The Los Angeles County Museum of Art (LACMA) opens the David Geffen Galleries this month. Designed by the celebrated Swiss architect Peter Zumthor, the striking 900-foot-long elevated building spans Wilshire Boulevard becoming an instant landmark in the heart of the museum district.

The 110,000 square foot gallery houses LACMA’s permanent collection with space for 2,500 to 3,000 pieces. Presented on one level, there are no hierarchies or prescribed visitor pathways which completely redefines the museum experience. Additionally, the artwork is not presented by medium or period. Instead, the inaugural installation uses the Pacific, Indian, and Atlantic Oceans and Mediterranean Sea to organize the works, emphasizing the cultural exchange, migration, and commerce prevalent throughout art history. Visitors are invited to wander, discover, and form their own connections between works across cultures and centuries. This approach reimagines what a museum visit can feel like, encouraging new perspectives on art, history, and Los Angeles itself.
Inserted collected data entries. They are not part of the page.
ML-r2SCAN meta-GGA gives the (110) surface plane of monoclinic MgRhF5 in C2/c, No. 15 (from the bulk band edges) an ionization energy of 7.87 eV.

ML-HSE06 hybrid DFT gives the (110) surface plane of monoclinic LiSmAs4Se12 in C2/c, No. 15 (from the bulk band edges) (remark: 4f levels left out) an ionization energy of 6.09 eV.

ML-HSE06 hybrid DFT predicts that the (100) surface plane of monoclinic KNaMnAs2O6 in P21, No. 4 (from the bulk band edges) has an ionization energy of 5.28 eV.

ML-r2SCAN meta-GGA predicts that the (101) surface plane of tetragonal Ra4OF6 in P42/nmc, No. 137 (from the bulk band edges) has an ionization energy of 4.32 eV.

ML-HSE06 hybrid DFT gives the (001) surface plane of tetragonal K7O2BrCl2 in I4/mmm, No. 139 (from the bulk band edges) an ionization energy of 3.04 eV.

ML-HSE06 hybrid DFT gives the (201) surface plane of monoclinic Ba3Ga10SiO20 in C2/m, No. 12 (from the bulk band edges) an ionization energy of 7.48 eV.

ML-r2SCAN meta-GGA gives the (103) surface plane of tetragonal Sr3Cu2Sc2O5Se2 in I4/mmm, No. 139 (from the bulk band edges) an ionization energy of 3.49 eV.

ML-HSE06 hybrid DFT predicts that the (201) surface plane of orthorhombic Cu4GeO6 in C222, No. 21 (from the bulk band edges) has an ionization energy of 7.10 eV.

ML-HSE06 hybrid DFT gives the (110) surface plane of tetragonal CaMg2Al6O12 in I-4, No. 82 (from the bulk band edges) an ionization energy of 7.93 eV.

ML-r2SCAN meta-GGA predicts that the (01-12) surface plane of rhombohedral La6IrO12 in R-3, No. 148 (from the bulk band edges) has an ionization energy of 4.15 eV.

ML-HSE06 hybrid DFT gives the (101) surface plane of tetragonal AuMg2LaSe4 in I-42m, No. 121 (from the bulk band edges) an ionization energy of 5.79 eV.

ML-r2SCAN+rVV10 predicts that the (11-23) surface plane of rhombohedral BeAlAsSe in R3m, No. 160 (from the bulk band edges) has an ionization energy of 5.68 eV.

ML-r2SCAN meta-GGA gives the (11-1) surface plane of monoclinic Mg3F8 in P21/c, No. 14 (from the bulk band edges) an ionization energy of 10.16 eV.

ML-r2SCAN+rVV10 predicts that the (121) surface plane of tetragonal PtIn2Se4 in I4/m, No. 87 (from the bulk band edges) has an ionization energy of 5.83 eV.

ML-HSE06 hybrid DFT gives the (22-1) surface plane of monoclinic SbO2 in C2/c, No. 15 (from the bulk band edges) an ionization energy of 7.56 eV.

ML-r2SCAN+rVV10 gives the (10-11) surface plane of hexagonal BiGeSe2I in P63mc, No. 186 (from the bulk band edges) an ionization energy of 5.48 eV.

ML-r2SCAN+rVV10 gives the (71-2) surface plane of monoclinic K3LaBi2S6 in C2/m, No. 12 (from the bulk band edges) an ionization energy of 4.89 eV.

ML-HSE06 hybrid DFT gives the (001) surface plane of orthorhombic BaYCuTe3 in Cmcm, No. 63 (from the bulk band edges) an ionization energy of 4.65 eV.

ML-HSE06 hybrid DFT predicts that the (110) surface of C18H16O5 in P-1 (from the bulk band edges) has an ionization energy of 6.01 eV.

ML-HSE06 hybrid DFT gives the (01-15) surface plane of rhombohedral CdGa2Se2 in R-3m, No. 166 (from the bulk band edges) an ionization energy of 4.94 eV.

ML-r2SCAN meta-GGA gives the (100) surface plane of monoclinic CuGe3S8F48 in C2/m, No. 12 (from the bulk band edges) an ionization energy of 8.63 eV.

ML-r2SCAN meta-GGA gives the (010) surface plane of orthorhombic Cu2CaGeS4 in Pmn21, No. 31 (from the bulk band edges) an ionization energy of 5.26 eV.

ML-r2SCAN meta-GGA gives the (102) surface plane of monoclinic Li2PdF4 in P21/c, No. 14 (from the bulk band edges) an ionization energy of 6.22 eV.

ML-HSE06 hybrid DFT gives the (001) surface of Cs2TlCuO2 in C2/c (from the bulk band edges) an ionization energy of 3.03 eV.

The collection spans the full arc of art history and includes enduring museum favorites alongside exciting new acquisitions and specially commissioned works created for this opening. Among the highlights are Georges de La Tour’s The Magdalen with the Smoking Flame (1640), Henri Matisse’s La Gerbe (1953), and the Virgin of Guadalupe (1691) by Antonio de Arellano and Manuel de Arellano. Recent standout acquisitions add further depth including Francis Bacon’s Three Studies of Lucian Freud (1969) and Vincent van Gogh’s Tarascon Stagecoach (1888).

Beyond the galleries themselves, the addition offers a welcoming public campus designed for the community. A generous shaded plaza provides outdoor gathering space along Wilshire as well as a restaurant, café, and museum shop. An education center further reinforces LACMA’s commitment to learning and access for all.

The new gallery is named in honor philanthropist and longtime LACMA patron, David Geffen for his extraordinary $150 million gift to the Building LACMA campaign. This is the largest single cash gift from an individual in the museum’s history. It is just one of Geffen’s many generous contributions helping the museum grow its campus and its encyclopedic collection, including the historic joint acquisition of the Robert Mapplethorpe archive with the J. Paul Getty Trust.

Member previews are April 19 through May 3 with a conversation between Peter Zumthor and LACMA Director Michael Govan on April 22. Public opening is May 3, 2026, with a free admission day for NexGenLA youth members.